### [Tasks for this exercise]
(1) According to the auction report, which motif was at the center of the patchwork quilt that sold for £5,200?
(2) List the three colors in which, as the auction report states, Mary Squire's band sampler was worked.

*** Exercise text ***

Tennants Auctioneers’ Costume, Accessories and Textiles Sale on 17th August once again saw bidders flocking to North Yorkshire, demonstrating the continuing demand for antique and vintage textiles at auction.

 

The sale saw a mixture of rare and unusual samplers and quilts, with the top lot of the sale going to an unusual patchwork quilt that sold for £5,200 (plus buyer’s premium). Dating to circa 1810-1830, the quilt was centred with a rare motif of a 32-point mariner’s compass design, one of the most difficult designs to execute, and had previously been exhibited in the Quilt Museum’s 2013 exhibition ‘The Blossoming of Patchwork’. From the same vendor, and also exhibited at the same exhibition were a pristine circa 1800-1820 patchwork quilt with Chinoiserie central panel that sold for £2,600, and a further patchwork quilt of the same date that sold for £1,900.

 

Good quality samplers are selling strongly at present, and the top sampler of the sale was a late 17th century band sampler, worked by Mary Squire in 1692. Worked in peach, blue and green, charmingly Miss Squire, who was 7 when she completed the piece, stitched her S’s and Q’s back to front; the sampler sold for £2,600.

*** End of Exercise text ***
*** Excerpted data ***

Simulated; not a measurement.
{"formula": "CaS2O7", "space_group": "P-1", "property": "large polarons", "method": {"name": "r²SCAN, by Fröhlich's model and Feynman's solution of it, from the band masses, the Born charges and the vibrations at Γ", "program": "dft", "known_error": "In our tests on six simple semiconductors and halides, the electrons' coupling lay within 20% of the value that follows from measurements in five (listed by Devreese, arXiv:cond-mat/0004497) and was half of it in CuCl (whose measured phonon we took from memory), and holes, edges of d or f bands and compounds of Pb, Bi or Po weren't tested."}, "notes": ["Masses are in electron masses, at the polar phonons' energy from each band edge, and α is the Fröhlich coupling. The model leaves out short-range forces, which can trap a carrier whatever its α.", "Here k is in the reciprocal vectors of the cell that is given.", "The remaining notes are on the crystal's structure and ground state.", "The gap in r²SCAN is typically 20 to 30% too narrow, by our tests."], "caution": "Some of these results are doubtful; see the notes after them.", "values": {"electron_frohlich_coupling": 3.41, "electron_polaron_binding_meV": 197, "electron_polaron_mass_m_e": 1.4, "hole_frohlich_coupling": null, "hole_polaron_binding_meV": null, "hole_polaron_mass_m_e": null, "mean_longitudinal_polar_phonon_meV": 55}, "structure": {"cell": {"a": 5.326, "b": 7.435, "c": 9.003, "alpha": 92.86, "beta": 96.16, "gamma": 107.71}, "sites": [["Ca", "1a", 0, 0, 0], ["Ca", "1h", 0.5, 0.5, 0.5], ["S", "2i", 0.0013, 0.3589, 0.7358], ["S", "2i", 0.3476, 0.7396, 0.8136], ["O", "2i", 0.0806, 0.7938, 0.1697], ["O", "2i", 0.1459, 0.8323, 0.8194], ["O", "2i", 0.1517, 0.3217, 0.6198], ["O", "2i", 0.2071, 0.5634, 0.3162], ["O", "2i", 0.2116, 0.5225, 0.8563], ["O", "2i", 0.4251, 0.7237, 0.6654], ["O", "2i", 0.4338, 0.194, 0.0669]], "relaxed_in": "r²SCAN", "starting_structure": "a guess, made by putting other elements into another crystal's structure, and relaxing or resizing it with learned potentials"}, "ground_state": {"method": "r²SCAN", "program": "dft", "energy_above_hull_meV_per_atom": 0, "magnetic_order": "none"}, "notes_on_the_results": {"notes": ["ε∞ is 2.10 and ε₀ is 4.38, and 1/ε∞ − 1/ε₀, as a mean over directions, is 0.246. The longitudinal polar modes that screen most lie between 23 and 167 meV. One mean stands for them only roughly.", "Electrons, at Γ: the conductivity mass is 0.66, and α uses ⟨√m⟩² = 0.67. Summed over the polar modes, α is 3.41, and with a mean phonon of 55 meV the length √(ħ/2mω) is 10.2 Å. The polaron is bound by 197 meV, and its mass is 1.4.", "Holes, at the zone-boundary point k = (0, 0.5, 0): the conductivity mass is 13, and α uses ⟨√m⟩² = 19. Summed over the polar modes, α is 18.25, and with a mean phonon of 56 meV the length √(ħ/2mω) is 1.9 Å. The polaron is bound by 2130 meV, and its mass is 43000. With the band's anisotropy, the coupling is taken to add to the polaron's mass as α = 20.94 would in a round band. By direction and band, the masses run from about 8.7 to 200 or more, so one mass stands for them only roughly. The polaron's binding and mass are unsure, since so strongly coupled a carrier may well trap itself and hop, which a large polaron's model doesn't describe. None of these numbers for the holes counts as a value, since in r²SCAN another valley at a point near k = (0, −0.26, 0.22), or a flat stretch of the band, lies within 0.05 eV of their edge, and the model leaves that out."]}, "run_times": {"this_property": ["r²SCAN DFPT Γ-point phonons, permittivity and Born charges with their ground state (20 atoms, 30 k-points, further k-points of its own for the field's response): 36 s on 16 vCPUs (AMD EPYC).", "r²SCAN single point with band energies, 5 runs (20 atoms, 30 k-points): from 6 s (bands at 14 k-points) to 15 s (bands at 189 k-points) on 16 vCPUs, summing to 54 s.", "Together these used 24 vCPU-minutes."]}}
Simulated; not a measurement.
{"formula": "Ba6Au3In", "space_group": "P2_1/m", "property": "Bader charges", "method": {"name": "r²SCAN, with Bader's analysis of the density", "program": "our DFT code", "known_error": "In our tests on over 100 crystals, our DFT code's and VASP's mean charges of an element differed by 0.01 e in the median, and by about 0.3 e at most, in perchlorates, where our DFT code's match a calculation with all the electrons."}, "notes": ["Sites are numbered by element in the order of the structure's list, and are given only where an element's atoms differ by 0.05 e or more.", "A Bader charge is not an oxidation state: in a salt it's usually smaller, and in an alloy it also counts how the atoms share the space.", "Our own script averages the atoms' charges, and gives any maximum of the density on a bond between two like atoms of a non-metal or metalloid to those atoms.", "Electrons between the atoms, as in an electride, count as an atom's unless the density has a maximum there.", "The values leave out spin–orbit coupling."], "values": {"mean_charges_e": {"Ba": 1.09, "Au": -1.59, "In": -1.76}, "charges_of_unlike_sites_e": {"Ba1": 1.03, "Ba2": 1.1, "Ba3": 1.1, "Ba4": 1.12, "Ba5": 1.06, "Ba6": 1.12, "Au1": -1.57, "Au2": -1.52, "Au3": -1.67}, "mean_basin_volumes_Å3": {"Ba": 36.7, "Au": 50.1, "In": 62.4}}, "structure": {"cell": {"a": 13.648, "b": 4.753, "c": 14.086, "beta": 108.67}, "sites": [["Ba", "2e", 0.0254, 0.25, 0.3881], ["Ba", "2e", 0.1079, 0.25, 0.9453], ["Ba", "2e", 0.3746, 0.25, 0.5338], ["Ba", "2e", 0.5758, 0.25, 0.9075], ["Ba", "2e", 0.7043, 0.25, 0.2452], ["Ba", "2e", 0.7741, 0.25, 0.7342], ["Au", "2e", 0.0554, 0.25, 0.1637], ["Au", "2e", 0.3401, 0.25, 0.9209], ["Au", "2e", 0.8163, 0.25, 0.4991], ["In", "2e", 0.4479, 0.25, 0.2961]], "relaxed_in": "r²SCAN", "starting_structure": "a calculated one from the Alexandria database"}, "ground_state": {"method": "r²SCAN", "program": "our DFT code", "energy_above_hull_meV_per_atom": 39, "magnetic_order": "none"}, "run_times": {"this_property": ["Our DFT code, r²SCAN single point with Bader charges (20 atoms, 108 k-points): 71 s on 16 vCPUs (Intel Xeon)."]}}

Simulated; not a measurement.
{"formula": "Gd6MoO12", "space_group": "R-3", "property": "magnetic ground state among collinear orders", "method": {"name": "r²SCAN", "program": "dft", "known_error": "On compounds whose moments are Gd's in our tests, it told rightly whether a magnet has a net moment or is an antiferromagnet in 74 of 88, and gave a net moment to 14 of the 68 antiferromagnets."}, "notes": ["The moments are spins alone, and a site's is that within a sphere whose radius is about 0.4 of its atom's shortest bond.", "The gap in r²SCAN is typically 20 to 30% too narrow, by our tests."], "caution": "Some of these results are doubtful; see the notes after them.", "values": {"magnetic_order": "antiferromagnetic", "kind_of_order_is_decided_in_this_method": true, "net_moment_μB_per_formula_unit": 0.0, "site_moments_μB": {"Gd": [6.83, -6.83]}, "list_of_orders": [{"order": "the ground state's order (spins opposed in all of the Gd–Gd pairs at 3.61 Å, 3/5 at 3.64 Å and none at 4.06 Å)", "energy_meV_per_magnetic_atom": -4.6}, {"order": "spins opposed in none of the Gd–Gd pairs at 3.61 Å, all at 3.64 Å and none at 4.06 Å", "energy_meV_per_magnetic_atom": -4.0}, {"order": "spins opposed in 2/3 of the Gd–Gd pairs at 3.61 Å, 3/5 at 3.64 Å and 2/3 at 4.06 Å", "energy_meV_per_magnetic_atom": -3.8}, {"order": "spins opposed in 2/3 of the Gd–Gd pairs at 3.61 Å, 53% at 3.64 Å and 1/3 at 4.06 Å", "energy_meV_per_magnetic_atom": -3.7}, {"order": "parallel spins", "energy_meV_per_magnetic_atom": 0}]}, "structure": {"cell": {"a": 9.885, "c": 9.473}, "sites": [["Gd", "18f", 0.0444, 0.2562, 0.6448], ["Mo", "3a", 0, 0, 0], ["O", "18f", 0.0342, 0.2243, 0.4014], ["O", "18f", 0.0391, 0.1812, 0.8895]], "relaxed_in": "r²SCAN", "starting_structure": "a guess, made by putting other elements into another crystal's structure, and relaxing or resizing it with learned potentials"}, "ground_state": {"method": "r²SCAN", "program": "dft", "energy_above_hull_meV_per_atom": 0}, "notes_on_the_results": {"notes": ["By their coarse meshes of k-points, the list's energies can be several meV off.", "Spins are opposed in all of the Gd–Gd pairs at 3.61 Å and in 3/5 at 3.64 Å.", "This is the lowest state found from 13 collinear starts. The list's distances and energies, per Gd, are from rougher runs with fewer k-points, on the structure relaxed from parallel spins. With the full k-points, and relaxed only where that promised a gain, this state lies 4.6 meV per Gd below parallel spins. The list leaves out further states, from −3.6 up."]}}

*** End of Excerpted data ***

### [Numbered responses]
(1) A 32-point mariner's compass design.

(2) Peach, blue and green.